A little boy in Spain is terrorized by a faceless spectre that attacks in the night, oozing out of the shadows in the corner of his bedroom. A preteen girl in London writes a horror story for her class, which appears to draw that same monster, whom she dubbed Hollowface, out of the ether to hide in her closet, biding its time until it shall choose to attack and steal her body for itself (or so her ongoing story indicates). Did Mia (Ella Purnell: Never Let Me Go) invent the creature that is also terrorizing Juan (Izán Corchero)? Is she tapping into some level of subconscious childhood hell that adults have forgotten about? But wait! Then Mia’s dad (Clive Owen: Killer Elite) sees the monster, too, even battles it in Mia’s bedroom. What the heck could be going on?
Alas that screenwriters Nicolás Casariego and Jaime Marques don’t seem to understand that movie monsters need something more primally urgent about them than they’ve bothered to attach to Hollowface.
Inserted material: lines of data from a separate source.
Simulation summary

formula  symmetry  case  functional  remark  result
hexagonal BaY2Zr  P-6m2  -0.5% strain applied along the [1-100] axis  GGA-PBEsol  -  average strain perpendicular to the loading direction 0.144 %
WMoSe2Te2  P-6m2  -  DFT-LDA  doubtful: it includes the strain energy of another functional's geometry  ΔEf -0.34 eV/atom
monoclinic Ag3Cl5Na2  C2/m  -2% biaxial strain parallel to (100)  GGA-PBEsol  -  calculated Eg 1.55 eV
rhombohedral O6SrV3  R3m  -  PBE+U  -  net spin moment 0.50 μ_B/atom
rhombohedral Ag7CuO4  R-3m  +1% biaxial strain parallel to (10-10)  CHGNet 0.3.0 (machine-learned potential)  -  strain energy per atom 0.175 meV/atom; mean in-plane stress σ∥ (positive = tensile) 0.221 GPa
InCuO2  R-3m  on the lattice of LaCuO2  GGA-PBE  -  mean Fermi velocity ⟨vF⟩ 1.688 10⁵ m/s
tetragonal CaCoPdSb2  I-4m2  same cell size and shape as CaPdCoAs2  optB88-vdW  -  net spin moment 0.00 μ_B/atom
orthorhombic KOSV  Pmm2  -  SevenNet-0 (machine-learned potential)  doubtful: it relaxed to a cell whose proportions differ from the given one's by over 8%  lowest optical phonon frequency at Γ (imaginary shown as negative) 96.85 cm-1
Simulation summary

According to GGA-PBE, Cd₂SSe in P4̄m2, No. 115 ((001) in-plane biaxial strain of -3.6%) has an out-of-plane strain normal to (001) of 4.866 %.
At the PBE+D3(BJ) level, CuZnCl₄ in P4̄m2, No. 115 ((001) in-plane biaxial strain of -2.25%) shows an out-of-plane strain normal to (001) of 2.971 %.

First-principles data

Q: What does HSE06@PBE give for ordered In0.25Al0.75P0.5As0.5 in Pmm2 (+1.6% strain along [100], no Poisson relaxation)?
A: The calculated minimum direct band gap is 2.097 eV.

- monoclinic (P21/c) HfO2 with Er on 18.8% of the cation sites and compensating vacancies on 4.69% of the O sites, stress-free, one quasi-random Hf26Er6O61 cell: LDA (remark: not checked against measurements) tr(ε∞)/3 4.78
- Dy-doped monoclinic ZrO2 (P21/c) with Dy on 6.25% of cation sites and charge-compensating vacancies on 1.56% of O sites, stress-free, one quasi-random Zr30Dy2O63 cell: HSE06 (remark: not checked against measurements) tr(ε∞)/3 4.44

Simulation summary

We ran DFT-PBEsol on BaSrPt (space group P4/nmm) and found that its energy of formation is -0.52 eV per atom. We ran MACE-MPA-0 (machine-learned potential) on Ta2Nb3Hg (space group Cmmm) and found that its energy of formation is 0.11 eV per atom. We ran DFT-r2SCAN on Cs2SrClI3 (space group Immm) and found that its energy of formation is -2.13 eV per atom. When Sn7Te (space group Fm-3m) is calculated with DFT-PBEsol, the energy of formation is 0.01 eV per atom. We ran DFT-PBEsol on Tl2PbSe3 (space group C2/m) and found that its energy of formation is -0.33 eV per atom. We ran PBEsol+SOC on PbSnMgSe3 (space group I4mm) (remark: doubtful: it includes the strain energy of another functional's geometry) and found that its energy of formation is -0.66 eV per atom. When C6ClI2N3O6 (space group C2) is calculated with rVV10, the energy of formation is -0.05 eV per atom. We ran DFT (LDA) on GaBiV2O8 (space group P-1) (remark: doubtful: it includes the strain energy of another functional's geometry) and found that its energy of formation is -2.31 eV per atom.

WC gives Al7Ga (11-20) (space group R-3m) (6.9 Å film) (remark: doubtful) a Fermi-level density of states of 0.291 states/eV per atom. PBEsol gives a film with its surfaces parallel to the (100) planes of Ga2Ta3 (about 10 Å thick, with B for the outermost Ga) a calculated electronic band gap of 0.0 eV. PBE predicts that defect chalcopyrite Al2CdTe4 (space group I-4) has a maximum zone-centre phonon frequency ω_max of the modelled cell of 313.6 cm-1. PBEsol+D3 gives the (10-10) surface of MgZn5O6 (space group P31m) (9.7 Å film) (remark: doubtful: it includes the strain energy of another functional's geometry) an E_surf of 1.6 J m⁻².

Calculated properties

| formula | symmetry | case | functional | remark | result |
|---|---|---|---|---|---|
| Ga4AlP3Sb2 | Cm | neutral P vacancy (next to 1 Al and 3 Ga), 30-atom cell, from the pure elements | LDA | doubtful: it includes the strain energy of another functional's geometry | defect formation enthalpy ΔHf 3.4 eV |
| rhombohedral Ba2ZnAl | R3m, no. 160 | Ga on the Al site, on 1 of 7 sublattice sites | HSE06 | - | density of states N(E) averaged over approximately EF ± 0.4 eV 0.859 states/eV per atom |
| monoclinic RuSbAs | P2_1/c, no. 14 | (110) surface plane, 12.4-Å-thick slab | LDA | - | theoretical band gap Eg 0.0 eV |
| full-Heusler Ba2AuSb | - | (110) surface plane, 11.5-Å-thick slab | PBEsol | - | EA 2.6 eV |
| ZrIn2 | - | (001) film, about 14 Å thick | r2SCAN | - | vacuum work function 3.8 eV |
| rhombohedral CuP2BiSe6 | R-3, no. 148 | 2D form, thickness of 2 layers | r2SCAN+D3(BJ) | - | CBM effective mass 0.17 m₀ |
| tetragonal Zn2SiO4 | I-42d, no. 122 | Se on the Si site, on 1 of 6 sublattice sites | HSE06 | doubtful: it includes the strain energy of another functional's geometry | substitution energy 9.5 eV |
| triclinic GeSi3C3Sn | P1, no. 1 | N on the C site (site 6 of 6), on 1 of 12 sublattice sites | HSE06 | - | density of states N(E) averaged over approximately EF ± 0.4 eV 0.088 states/eV per atom |
| monoclinic KGeF2Cl | P2_1/m, no. 11 | (010) surface plane, 5.9-Å-thick slab | HSE06 | - | EA 1.6 eV |
| stannite-type Cu2HgSiTe4 | - | Mo on the Si site, on 1 of 5 sublattice sites | HSE06 | - | total spin moment per cell 2 Bohr magnetons; largest single-site spin moment (m_max) 1.671 Bohr magnetons |
| tetragonal V2PtSi2 | P4/mbm, no. 127 | - | SevenNet-l3i5 (machine-learned potential) | - | C44 88.37 GPa; isotropic Poisson ratio (VRH) 0.366; longitudinal wave velocity of the polycrystalline aggregate 5.688 km/s; transverse sound velocity vt of the polycrystalline aggregate 2.617 km/s; Debye temperature from elastic constants 366.8 K |
| V3W2Mo3 | Immm | (100) surface, 6.1 Å film | r2SCAN+SOC | - | density of states N(E) averaged over approximately EF ± 0.2 eV 0.919 states/eV per atom |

Within rev-vdW-DF2, Nb$_3$C$_2$ (R-3m) is found to have a net magnetization of 0.00 μB per atom.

First-principles data

crystal	symmetry	functional	volume [Å³ per atom]	expt.
Zr4CoPd	P4/mcc, No. 124	EAM (force field)	19.7	-
Sr2GeSe4	Ama2	r²SCAN	29.5	volume 28.70 Å³/atom (diffraction)
CrIn2Se2S2	Imma, No. 74	PET-OMat-S (machine-learned potential)	24.2	-
NaHCl2	Pnnm	PET-MAD-S 1.6+D3(BJ) (machine-learned potential)	20.1	-
ZnHg3Te4	Pmn2_1, No. 31	r²SCAN	33.7	-
In3SbTe6	Pm	r²SCAN+D3(BJ)	31.9	-
Mg2CdHgTeSe3	P1, No. 1	GGA-PBEsol	28.8	-
Rb6AsBi	P-6m2, No. 187	SCAN+rVV10	46.2	-
Mn3CoFe6Ni6	I4mm, No. 107	GGA-PBEsol	10.9	-
CdZn2S2Se	P6_3mc, No. 186	Stillinger-Weber (force field)	22.4	-
NbMo3Al4	I4mm, No. 107	r²SCAN	15.7	-
MgTi5	P-6m2	PET-OMat-S (machine-learned potential)	18.1	-
Cd5HgS2Se4	P1, No. 1	PET-OMAD-S (machine-learned potential)	27.0	-
BaNiGe	Cmce, No. 64	r²SCAN+rVV10	24.7	BaNiGe (Pnma): volume 25.03 Å³/atom (293 K, diffraction)
Zn7S3TeSe3	Cm, No. 8	MACE-MPA-0 (machine-learned potential)	22.9	-
CoPtNi2Al2	P4mm, No. 99	PET-OMat-S (machine-learned potential)	12.4	-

They almost had it, with the psychosexual horrors they allude to: when Juan sees Hollowface attack his mother (Pilar López de Ayala), it might almost be a child’s interpretation of his mother being raped… or even just of an act of consensual intercourse a young boy might well misunderstand. (The presence of a handsome young Catholic priest [Daniel Brühl: Inglourious Basterds, The Bourne Ultimatum] compelled to help the pretty young single mother seems ripe for creating some hearty confusion in a little boy. But this potential tangent is ignored.) Mia’s relationship with her father carries its own kind of discomfort: she’s just had her twelfth birthday and is growing into a lovely young woman, yet Dad still treats her like she’s a little girl; her dark fantasy of a strange menacing male creature in her closet is surely a response to her own burgeoning sexuality, which is likely making her father anxious, too. But all of this isn’t even subtext — they’re just wisps in the wind that the writers appear not to have noticed were even there.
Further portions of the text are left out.